Fluorescence and lasing in an electric-field-induced periodic structure of a cholesteric liquid crystal

Abstract

Abstract Fluorescence and lasing in a structure with an electric-field-induced spatially periodic director modulation in the plane of a planar-oriented layer of a cholesteric liquid crystal (CLC) is experimentally investigated. The thickness of the CLC layer is chosen close to the natural pitch of the cholesteric helix, which corresponds to the second Grandjean zone. The electric-field-induced periodic field of the CLC director leads to spatial modulation of the refractive index and the appearance of optical properties typical of 1D photonic crystals, when light propagating in the plane of the CLC layer experiences Bragg reflection.

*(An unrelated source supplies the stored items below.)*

First-principles data

compound & case & functional & remark & result \\
\hline
gaseous TaH⁺ & quartet, cation of: tantalum monohydride & B2GP-PLYP-D3(BJ)//ωB97X-D3(BJ) & the doublet is spin-contaminated, so the true gap may differ much & doublet-state electronic energy with respect to the quartet state 0.37 eV \\
gaseous IrCl(OH) & name: chloro(hydroxo)iridium & B2GP-PLYP-D3(BJ)//ωB97X-D3(BJ) & the doublet is spin-contaminated, so the true gap may differ much & doublet-state electronic energy with respect to the quartet state 0.34 eV \\
gaseous CoO(OH)2 & name: dihydroxooxocobalt & PBE0-D3(BJ)//ωB97X-D3(BJ) & the doublet is spin-contaminated, so the true gap may differ much & doublet-state electronic energy with respect to the quartet state 0.54 eV \\
gaseous FeOF2⁺ & quartet, cation of: difluorooxoiron & r2SCAN-D4//ωB97X-D3(BJ) & the doublet is spin-contaminated, so the true gap may differ much; a ground state's spin is unsure & doublet-state electronic energy with respect to the quartet state 0.71 eV \\
gaseous CoO2 & name: cobalt dioxide & PBE0-D3(BJ)//ωB97X-D3(BJ) & the doublet is spin-contaminated, so the true gap may differ much; a ground state's spin is unsure & doublet-state electronic energy with respect to the quartet state 0.45 eV \\
gaseous IrOF3⁻ & quartet, anion of: trifluorooxoiridium & ωB97M-V//ωB97X-D3(BJ) & a ground state's spin is unsure & doublet-state electronic energy with respect to the quartet state 0.01 eV \\
gaseous NiS⁺ & quartet, cation of: nickel monosulfide & r2SCAN-D4//ωB97X-D3(BJ) & the doublet is spin-contaminated, so the true gap may differ much & doublet-state electronic energy with respect to the quartet state 0.21 eV \\
gaseous FeCpCl(CO)⁺ & quartet, cation of: carbonylchloro(cyclopentadienyl)iron & r2SCAN-D4//ωB97X-D3(BJ) & - & doublet-state electronic energy with respect to the quartet state 0.18 eV; quartet-to-sextet electronic energy change 0.83 eV \\
gaseous PdOF & name: fluorooxopalladium & PBE0-D3(BJ)//ωB97X-D3(BJ) & the doublet is spin-contaminated, so the true gap may differ much & doublet-state electronic energy with respect to the quartet state 0.26 eV \\
gaseous W(CO)(NH3)⁻ & quartet, anion of: ammine(carbonyl)tungsten & ωB97M-V//ωB97X-D3(BJ) & the doublet is spin-contaminated, so the true gap may differ much; spin-contaminated & doublet-state electronic energy with respect to the quartet state 0.38 eV \\
gaseous MoCl3(OiPr)⁻ & quartet, anion of: trichloro(isopropoxo)molybdenum & B2GP-PLYP-D3(BJ)//ωB97X-D3(BJ) & the doublet is spin-contaminated, so the true gap may differ much & doublet-state electronic energy with respect to the quartet state 0.58 eV \\
gaseous MoCl3(OtBu)⁻ & quartet, anion of: (tert-butoxo)trichloromolybdenum & ωB97M-V//ωB97X-D3(BJ) & the doublet is spin-contaminated, so the true gap may differ much & doublet-state electronic energy with respect to the quartet state 0.45 eV \\
gaseous MoCp2⁺ & quartet, cation of: bis(cyclopentadienyl)molybdenum & B2GP-PLYP-D3(BJ)//ωB97X-D3(BJ) & the doublet is spin-contaminated, so the true gap may differ much & doublet-state electronic energy with respect to the quartet state 0.54 eV \\
gaseous CoCp(NH3)⁺ & quartet, cation of: ammine(cyclopentadienyl)cobalt & B2GP-PLYP-D3(BJ)//ωB97X-D3(BJ) & the doublet is spin-contaminated, so the true gap may differ much & doublet-state electronic energy with respect to the quartet state 0.65 eV \\
gaseous MoFCl3⁻ & quartet, anion of: trichlorofluoromolybdenum & B2GP-PLYP-D3(BJ)//ωB97X-D3(BJ) & the doublet is spin-contaminated, so the true gap may differ much & doublet-state electronic energy with respect to the quartet state 0.50 eV \\
gaseous Co(SiH3)⁻ & quartet, anion of: (silyl)cobalt & PBE0-D3(BJ)//ωB97X-D3(BJ) & the doublet is spin-contaminated, so the true gap may differ much; a ground state's spin is unsure & doublet-state electronic energy with respect to the quartet state 0.08 eV \\
gaseous IrMeCl2⁺ & quartet, cation of: dichloro(methyl)iridium & ωB97M-V//ωB97X-D3(BJ) & a ground state's spin is unsure & doublet-state electronic energy with respect to the quartet state 0.03 eV \\
gaseous Ru(PMe3)⁺ & quartet, cation of: (trimethylphosphine)ruthenium & B2GP-PLYP-D3(BJ)//ωB97X-D3(BJ) & the doublet is spin-contaminated, so the true gap may differ much & doublet-state electronic energy with respect to the quartet state 0.59 eV \\
gaseous MoCpBr2 & name: dibromo(cyclopentadienyl)molybdenum & ωB97M-V//ωB97X-D3(BJ) & the doublet is spin-contaminated, so the true gap may differ much & doublet-state electronic energy with respect to the quartet state 0.28 eV \\
gaseous MoO(NH2) & name: amidooxomolybdenum & PBE0-D3(BJ)//ωB97X-D3(BJ) & the doublet is spin-contaminated, so the true gap may differ much & doublet-state electronic energy with respect to the quartet state 0.59 eV \\
gaseous TaFCl & name: chlorofluorotantalum & PBE0-D3(BJ)//ωB97X-D3(BJ) & the doublet is spin-contaminated, so the true gap may differ much; a ground state's spin is unsure & doublet-state electronic energy with respect to the quartet state 0.26 eV \\
gaseous RuMe2⁻ & quartet, anion of: dimethylruthenium & PBE0-D3(BJ)//ωB97X-D3(BJ) & a ground state's spin is unsure & doublet-state electronic energy with respect to the quartet state 0.12 eV \\
gaseous TaCl⁺ & quartet, cation of: tantalum monochloride & r2SCAN-D4//ωB97X-D3(BJ) & the doublet is spin-contaminated, so the true gap may differ much & doublet-state electronic energy with respect to the quartet state 0.31 eV \\
gaseous FeI2(CO)2⁻ & quartet, anion of: dicarbonyldiiodoiron & PBE0-D3(BJ)//ωB97X-D3(BJ) & - & doublet-state electronic energy with respect to the quartet state 0.40 eV \\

In polarised light, the induced spatial modulation of the refractive index manifests itself in the form of banded domains oriented in the plane of the CLC layer perpendicular to the original (unperturbed electric field) direction of the director in the centre of the layer. For the electric field strengths that correspond to fundamentally different distributions of the field of a CLC director, the fluorescence spectra of the DCM laser dye are studied both for different geometries (including the waveguide regime) and for different levels of optical pumping. In the range of electrical voltages corresponding to the induction of a spatially periodic photonic structure, multimode lasing in the waveguide regime is detected. It is shown that the mode composition of lasing depends on the electric field, which affects the properties of the distributed feedback.